At execution time, it is responsible for assembling the active request from the current context, including:

  • selected model and provider configuration
  • active conversation state
  • assistant preset choices
  • prepared attachments
  • selected tools
  • selected skills

It then manages the response lifecycle, including:

  • provider selection
  • capability resolution
  • request execution
  • response streaming
  • cancellation
  • integration of returned results into the conversation flow

Separation of provider, tool, and skill concerns

Even when they appear together in one user interaction, provider execution, tool execution, and skill-aware runtime behavior are intentionally not collapsed into one implementation concern.

Instead:

  • inference-go handles provider transport and streaming concerns
  • llmtools-go handles tool abstractions and concrete tool behavior
  • agentskills-go supplies the runtime shapes needed for skill-aware workflows

That separation keeps execution boundaries clearer and prevents UI code from absorbing provider or runtime-specific logic.

External libraries as architectural dependencies

The backend does not reimplement every low-level capability itself. It relies on external libraries where doing so keeps the application architecture smaller, clearer, and easier to evolve.

mapstore-go

mapstore-go is the persistence substrate for the local catalog and conversation model.

It provides the backend with primitives for:

  • map files
  • directory stores
  • partitioning
  • listeners
  • paged file access

The backend domains use those primitives instead of inventing a custom storage engine.

inference-go

inference-go is the provider execution layer.

It handles:

  • provider registration
  • capability lookup
  • request execution
  • streaming responses

Request orchestration depends on it so the backend does not have to own provider transport logic directly.

llmtools-go

llmtools-go defines the tool model and provides concrete tool implementations used by the app.

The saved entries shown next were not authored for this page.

DFT results

At the LC-ωPBE-D3(BJ)/SMD//B3LYP-D4 level, In-P bond breaking by OH⁻(aq) in InP modeled as an In(OH)2(H2O)-PH2 cluster (hydrolytic pathway, 1 M etchant, 3 added explicit waters) (remark: this method missed its lab check; includes the metal's uptake of water; the metal may hold too few waters) shows a complexation free energy at 25 °C (reactant complex minus separated reactants) of -33.0 kJ mol⁻¹, a Gibbs free energy of the first transition state (In-O bond formation and In-P bond cleavage) relative to the separated reactants at 25 °C of 82.8 kJ mol⁻¹, a Gibbs energy of the intermediate relative to the separated reactants (with the bond broken and no new group other than water on the metal, 25 °C) of 63.3 kJ/mol, a Gibbs free energy of the second transition state (H transfer) relative to the separated reactants at 25 °C of 63.7 kJ mol⁻¹ and a Gibbs energy ΔG of the post-reactive complex relative to the reactants at infinite separation (25 °C) of -6.0 kJ mol⁻¹. At the LC-ωPBE-D3(BJ)/SMD//B3LYP-D4 level, the rupture of the Si–N linkage of SiF3–NHSiH3 (a molecular model of silicon nitride) on reaction with the F⁻ ion in water (1 further explicit water, etchant at 1 mol/L, associative path) (remark: this method missed its lab check; with so few waters the separated reactants lie too high, so the etchant seems too reactive) shows a complexation free energy at 25 °C (reactant complex minus separated reactants) of 4.8 kJ mol⁻¹, a first transition-state free energy referenced to the reactants at infinite separation (silicon–fluorine bond formation, 25 °C) of 12.2 kJ mol⁻¹, a Gibbs energy change from the separated reactants to the first intermediate (adduct) at 25 °C of -69.3 kJ mol⁻¹, a ΔG‡ of TS2 (Si–O bond making with H transfer, 25 °C) measured from the separated reactants of -2.1 kJ mol⁻¹, a free energy of intermediate 2 (an adduct) with respect to the isolated reactants at 25 °C of -81.8 kJ mol⁻¹ and a Gibbs free energy change from the isolated reactants to transition state 3 (silicon–nitrogen bond scission) at 25 °C of -61.6 kJ mol⁻¹. According to LC-ωPBE-D3(BJ)/SMD//B3LYP-D4, Si–O bond cleavage in Si(OH)3-OPO(OH)2 (a cluster model of phosphosilicate glass) by OH⁻ in aqueous solution (with 3 extra 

DFT results

* HfTiSi2 (space group Pmc21), (110) surface, 9.0 Å film: DFT (PBEsol) electronic density of states near the Fermi level (within about 0.2 eV) 0.739 states/eV per atom
* (11-20)-oriented GeSi5 surface (space group P3m1), slab thickness 3.9 Å, H-passivated: DFT (PBE) slab thickness between the outermost non-H nuclei 1.961 Å, d_min (non-H atoms only) 2.351 Å
* (11-20)-oriented Cu2Pt surface (space group P-3m1), 5.4 Å thick: DFT (PBEsol) work function φ 4.78 eV
* Bi2S3Sb2SeTe2 (space group Cm), sheet, 1L nanosheet: PBE+D3(BJ) mean nearest-neighbour distance 2.689 Å, vertical distance between the top and bottom atoms 7.035 Å, unit cell dimension a 4.006 Å, length of lattice vector b 14.45 Å
* beta-cristobalite silica (space group I-42d), neutral Si-site vacancy, 24-atom simulation cell: WC total spin magnetic moment of the cell 4 μ_B, max. atomic spin moment ms 0.508 μ_B
* PtSSe, sheet: PW91 (remark: doubtful) ionization potential 6.47 eV
* MgCdIn4O8 (space group F-43m): DFT (PBE) Voigt–Reuss–Hill shear modulus 50.13 GPa, Hill-averaged Young's modulus 133.0 GPa, ω_max(Γ) of the simulation cell 589.0 cm⁻¹, mixing energy relative to MgIn2O4 and CdIn2O4 in the Fd-3m structure 10.07 meV/atom, ν_VRH 0.327, polycrystalline longitudinal sound velocity 5.614 km s⁻¹
* Cd3S2Se (space group P3m1), substitutional As on the S site (site 2 of 2), 1-in-8 replacement: r2SCAN+D3(BJ)-ATM (remark: doubtful: the moment doesn't fit the electron count, so bands are partly filled on this k-mesh) total spin magnetic moment of the cell 0.778 μ_B, max. atomic spin moment ms 0.227 μ_B
* copper aluminate (space group I41/amd), substitutional Sb on the Cu site, 1-in-4 replacement: DFT (PBEsol) unit cell dimension a 5.813 Å, unit-cell parameter c 8.177 Å, doped-site bond distance d_avg, averaged over the 4 nearest neighbours 2.057 Å, relative variation of the volume per atom 4.525 %
* Ge2SSe, sheet: HSEsol (remark: doubtful: it includes the strain energy of another functional's geometry) alloy formation energy referenced to the corresponding GeSe and GeS sheets 12.51 meV/atom
* HfO8Ti2Zr (space group P422): r2SCAN meta-GGA (remark: doubtful) direction-averaged hole mass mh (harmonic mean) 2.735 m_0
* 3R-molybdenum diselenide (space group R3m), sheet, 1L nanosheet: DFT (PBE) EA 3.70 eV
* Sn3Ge5 (space group P3m1): HSE06 hybrid DFT calculated energy separation between the highest filled and lowest empty states 0.000 eV
* SSeTa4 (space group P4mm): DFT (PBEsol) electronic density of states near the Fermi level (within about 0.2 eV) 0.518 states/eV per atom
* Mg (space group Cmcm): DFT (PBEsol) volume 22.5 Å³ per atom [expt.: Mg (P63/mmc): volume = 23.24 Å³/atom (diffraction)]
* NbO8TaV2 (space group C222): HSE06 hybrid DFT max. atomic spin moment ms 1.867 μ_B
* CGeSn2 (space group P63mc): DFT (PBEsol) lowest Γ-point phonon frequency excluding acoustic modes (imaginary reported as negative) 35.12 cm⁻¹
* rutile vanadium dioxide: DFT-LDA magnetic moment per atom 0.29 μ_B/atom
* lithium bismuthide, (0001) film, ~8 Å thick, outermost Li replaced by Ag: DFT (PBE) work function φ 3.32 eV
* HfSe2Te2Ti (space group Pm), sheet, 1L nanosheet: rev-vdW-DF2 electronic density of states near the Fermi level (within about 0.2 eV) 0.325 states/eV per atom
* In3Al3SbP3As2 (space group Cm): MACE-MPA-0+D3(BJ) (machine-learned potential) polycrystalline longitudinal sound velocity 5.066 km s⁻¹, speed of sound (shear waves, polycrystal) 2.599 km s⁻¹, Debye temperature ΘD from the average sound velocity 296.2 K
* Ga2TeSe (space group R3m), sheet, 1 layer: HSE06 hybrid DFT calculated min. direct gap 2.062 eV [expt.: GaTe0.5Se0.5 (alloy, monoclinic, C2/m): band gap = 1.8 eV (nanostructure, photoluminescence)]
* (001)-oriented HZO surface (space group P21), 5.3 Å thick: HSE06@PBE calculated band gap 3.74 eV
* GaAlAs2 (space group Pmn21), (110) surface, 10.8 Å film: DFT-LDA EA 4.09 eV
* B20 NiSi (space group P213), Pt substituting for Ni, 1 in 16: r2SCAN meta-GGA unit cell dimension a 4.494 Å, doped-site bond distance d_avg, averaged over the 7 nearest neighbours 2.500 Å, relative variation of the volume per atom 2.013 %
* AsHf2Ni8P3 (space group Amm2): PET-OMat-S (machine-learned potential) volume 12.4 Å³ per atom
* rock-salt CaSe (space group Fm-3m), (110) surface, 8.4 Å film: DFT (PBEsol) surface energy γ 0.85 J m⁻²
* (010)-oriented Si4TiZr surface (space group Amm2), 7.2 Å thick: DFT (PBE) (remark: doubtful: it includes the strain energy of another functional's geometry) surface energy γ 1.92 J m⁻²
* (11-20)-oriented GeSi2 surface (space group P3m1), slab thickness 7.8 Å, H-passivated: DFT (PBE) calculated band gap 1.22 eV
* δ-titanium nitride, neutral Ti-site vacancy, 32-atom simulation cell: DFT (PBEsol) electronic density of states near the Fermi level (within about 0.4 eV) 0.396 states/eV per atom
* CsTlP2S6 (space group Imm2), (100) surface, 7.1 Å film: DFT (PBEsol) surface energy γ 0.09 J m⁻²
* FeLiSTe (space group P3m1): DFT (PBE) volume 20.3 Å³ per atom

The backend uses it in two main ways:

  • to support attachment preparation and normalization paths
  • to expose and execute tool shapes during request orchestration

agentskills-go

agentskills-go supplies the runtime model and builtin skill tool shapes needed for skill-aware workflows.

The backend uses it through request orchestration so that stored skill choices can align with the runtime model that execution expects.

Guiding design decisions

The backend is shaped by a few consistent decisions:

  • Main user data stays local.
  • Store shape follows data shape instead of forcing one persistence pattern everywhere.
  • Built-ins are shipped as catalog content, not as hardcoded UI defaults.
  • Conversation search is indexed separately from conversation thread storage.
  • Provider execution is delegated to the provider library layer rather than embedded into UI code.
  • Tool behavior and skill-aware runtime behavior remain distinct from provider transport, even when they participate in the same conversation flow.
  • SQLite overlay is a supporting mechanism for small mutable state, not the main catalog store.

How to read the backend when making changes

If a change affects a particular concern, start in the corresponding place:

  • If it affects persisted user data, start with the relevant domain store and its persistence shape.
  • If it affects built-in defaults, start with the built-in catalog model and the overlay behavior for that domain.
  • If it affects conversation search, look at conversations plus the FTS index.
  • If it affects request construction, streaming, or cancellation, look at request orchestration and inference-go.
  • If it affects file, image, PDF, or URL ingestion, look at attachment preparation and llmtools-go.
  • If it affects tool behavior, look at the tools domain and llmtools-go.
  • If it affects skill-aware behavior, look at the skills domain, request orchestration, and agentskills-go.
  • If it affects application startup or the UI-facing backend boundary, look at the app shell.

This page is intended to be the single backend overview, so storage design, module responsibilities, and architectural dependency boundaries can all be read from here without needing a separate backend HLD document.